§ **Given passage**:

Here are some examples in @command{ginsh} to demonstrate how it works (the
@code{match()} function in @command{ginsh} returns @samp{FAIL} if the
match fails, and the list of wildcard replacements otherwise):
@example
> match((x+y)^a,(x+y)^a);
@{@}
> match((x+y)^a,(x+y)^b);
FAIL
> match((x+y)^a,$1^$2);
@{$1==x+y,$2==a@}
> match((x+y)^a,$1^$1);
FAIL
> match((x+y)^(x+y),$1^$1);
@{$1==x+y@}
> match((x+y)^(x+y),$1^$2);
@{$1==x+y,$2==x+y@}
> match((a+b)*(a+c),($1+b)*($1+c));
@{$1==a@}
> match((a+b)*(a+c),(a+$1)*(a+$2));
@{$1==c,$2==b@}
(Unpredictable. The result might also be [$1==c,$2==b].)
> match((a+b)*(a+c),($1+$2)*($1+$3));
(The result is undefined. Due to the sequential nature of the algorithm
and the re-ordering of terms in GiNaC, the match for the first factor
may be @{$1==a,$2==b@} in which case the match for the second factor
succeeds, or it may be @{$1==b,$2==a@} which causes the second match to
fail.)
> match(a*(x+y)+a*z+b,a*$1+$2);
(This is also ambiguous and may return either @{$1==z,$2==a*(x+y)+b@} or
@{$1=x+y,$2=a*z+b@}.)
> match(a+b+c+d+e+f,c);
FAIL
> match(a+b+c+d+e+f,c+$0);
@{$0==a+e+b+f+d@}
> match(a+b+c+d+e+f,c+e+$0);
@{$0==a+b+f+d@}
> match(a+b,a+b+$0);
@{$0==0@}
> match(a*b^2,a^$1*b^$2);
FAIL
(The matching is syntactic, not algebraic, and "a" doesn't match "a^$1"
even though a==a^1.)

§ **Problem requirements**:
Decide whether each of these statements agrees with the passage on the match() function in ginsh, answering yes or no and quoting the words that settle it.
1. When a match does not fail, the match() function returns the list of wildcard replacements.
2. The matching is algebraic rather than syntactic.
3. The result of match(a*(x+y)+a*z+b,a*$1+$2) is ambiguous.

§ **Material provided**:

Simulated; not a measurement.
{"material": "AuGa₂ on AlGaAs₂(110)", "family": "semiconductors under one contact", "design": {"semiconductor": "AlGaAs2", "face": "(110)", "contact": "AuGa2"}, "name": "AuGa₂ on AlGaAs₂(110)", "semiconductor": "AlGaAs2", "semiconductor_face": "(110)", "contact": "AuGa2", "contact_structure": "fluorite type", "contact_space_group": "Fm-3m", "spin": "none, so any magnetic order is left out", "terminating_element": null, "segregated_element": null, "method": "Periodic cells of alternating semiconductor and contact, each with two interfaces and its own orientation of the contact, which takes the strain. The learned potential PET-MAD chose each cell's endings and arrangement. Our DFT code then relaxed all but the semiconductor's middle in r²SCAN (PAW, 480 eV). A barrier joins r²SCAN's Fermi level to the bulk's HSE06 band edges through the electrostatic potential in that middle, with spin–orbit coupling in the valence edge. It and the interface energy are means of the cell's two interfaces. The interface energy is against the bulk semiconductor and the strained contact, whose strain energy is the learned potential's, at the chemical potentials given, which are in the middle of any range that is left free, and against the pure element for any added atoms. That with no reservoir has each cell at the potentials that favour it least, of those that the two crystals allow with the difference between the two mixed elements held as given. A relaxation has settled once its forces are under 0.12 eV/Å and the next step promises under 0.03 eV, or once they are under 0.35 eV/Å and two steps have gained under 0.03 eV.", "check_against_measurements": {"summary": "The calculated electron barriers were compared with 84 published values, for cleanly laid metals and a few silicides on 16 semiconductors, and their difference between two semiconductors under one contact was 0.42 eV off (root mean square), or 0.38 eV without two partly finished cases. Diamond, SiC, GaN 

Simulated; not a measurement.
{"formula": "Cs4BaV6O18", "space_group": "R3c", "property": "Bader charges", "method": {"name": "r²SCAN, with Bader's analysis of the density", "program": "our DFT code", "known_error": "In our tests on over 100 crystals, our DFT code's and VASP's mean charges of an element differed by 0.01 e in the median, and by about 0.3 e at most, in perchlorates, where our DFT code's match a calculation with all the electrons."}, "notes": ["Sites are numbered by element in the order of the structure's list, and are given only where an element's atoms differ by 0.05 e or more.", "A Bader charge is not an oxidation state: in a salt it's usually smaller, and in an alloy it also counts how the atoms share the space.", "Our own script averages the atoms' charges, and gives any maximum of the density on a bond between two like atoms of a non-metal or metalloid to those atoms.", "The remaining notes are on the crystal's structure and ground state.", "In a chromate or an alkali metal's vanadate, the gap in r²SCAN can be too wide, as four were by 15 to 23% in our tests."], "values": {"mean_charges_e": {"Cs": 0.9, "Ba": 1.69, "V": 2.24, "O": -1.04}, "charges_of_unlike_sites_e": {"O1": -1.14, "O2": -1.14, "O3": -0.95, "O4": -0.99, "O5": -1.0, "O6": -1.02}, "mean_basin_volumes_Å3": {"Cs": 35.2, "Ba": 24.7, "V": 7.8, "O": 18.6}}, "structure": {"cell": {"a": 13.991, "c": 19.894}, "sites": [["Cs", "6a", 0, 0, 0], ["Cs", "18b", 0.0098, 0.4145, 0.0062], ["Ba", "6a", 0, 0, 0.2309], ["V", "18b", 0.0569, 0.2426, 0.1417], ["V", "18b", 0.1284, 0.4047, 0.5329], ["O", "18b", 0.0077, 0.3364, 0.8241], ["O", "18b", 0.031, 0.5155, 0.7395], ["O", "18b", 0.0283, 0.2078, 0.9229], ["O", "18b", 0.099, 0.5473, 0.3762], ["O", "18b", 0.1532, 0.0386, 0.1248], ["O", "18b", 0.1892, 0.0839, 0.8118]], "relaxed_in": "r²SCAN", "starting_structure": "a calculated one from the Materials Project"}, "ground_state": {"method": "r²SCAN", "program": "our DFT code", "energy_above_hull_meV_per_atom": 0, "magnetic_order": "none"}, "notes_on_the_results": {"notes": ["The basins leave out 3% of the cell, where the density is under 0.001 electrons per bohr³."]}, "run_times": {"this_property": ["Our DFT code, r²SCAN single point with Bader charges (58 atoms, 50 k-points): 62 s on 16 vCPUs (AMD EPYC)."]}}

§ **Solution for this problem**:
1. Yes: "the list of wildcard replacements otherwise".
2. No: "The matching is syntactic, not algebraic".
3. Yes: "This is also ambiguous".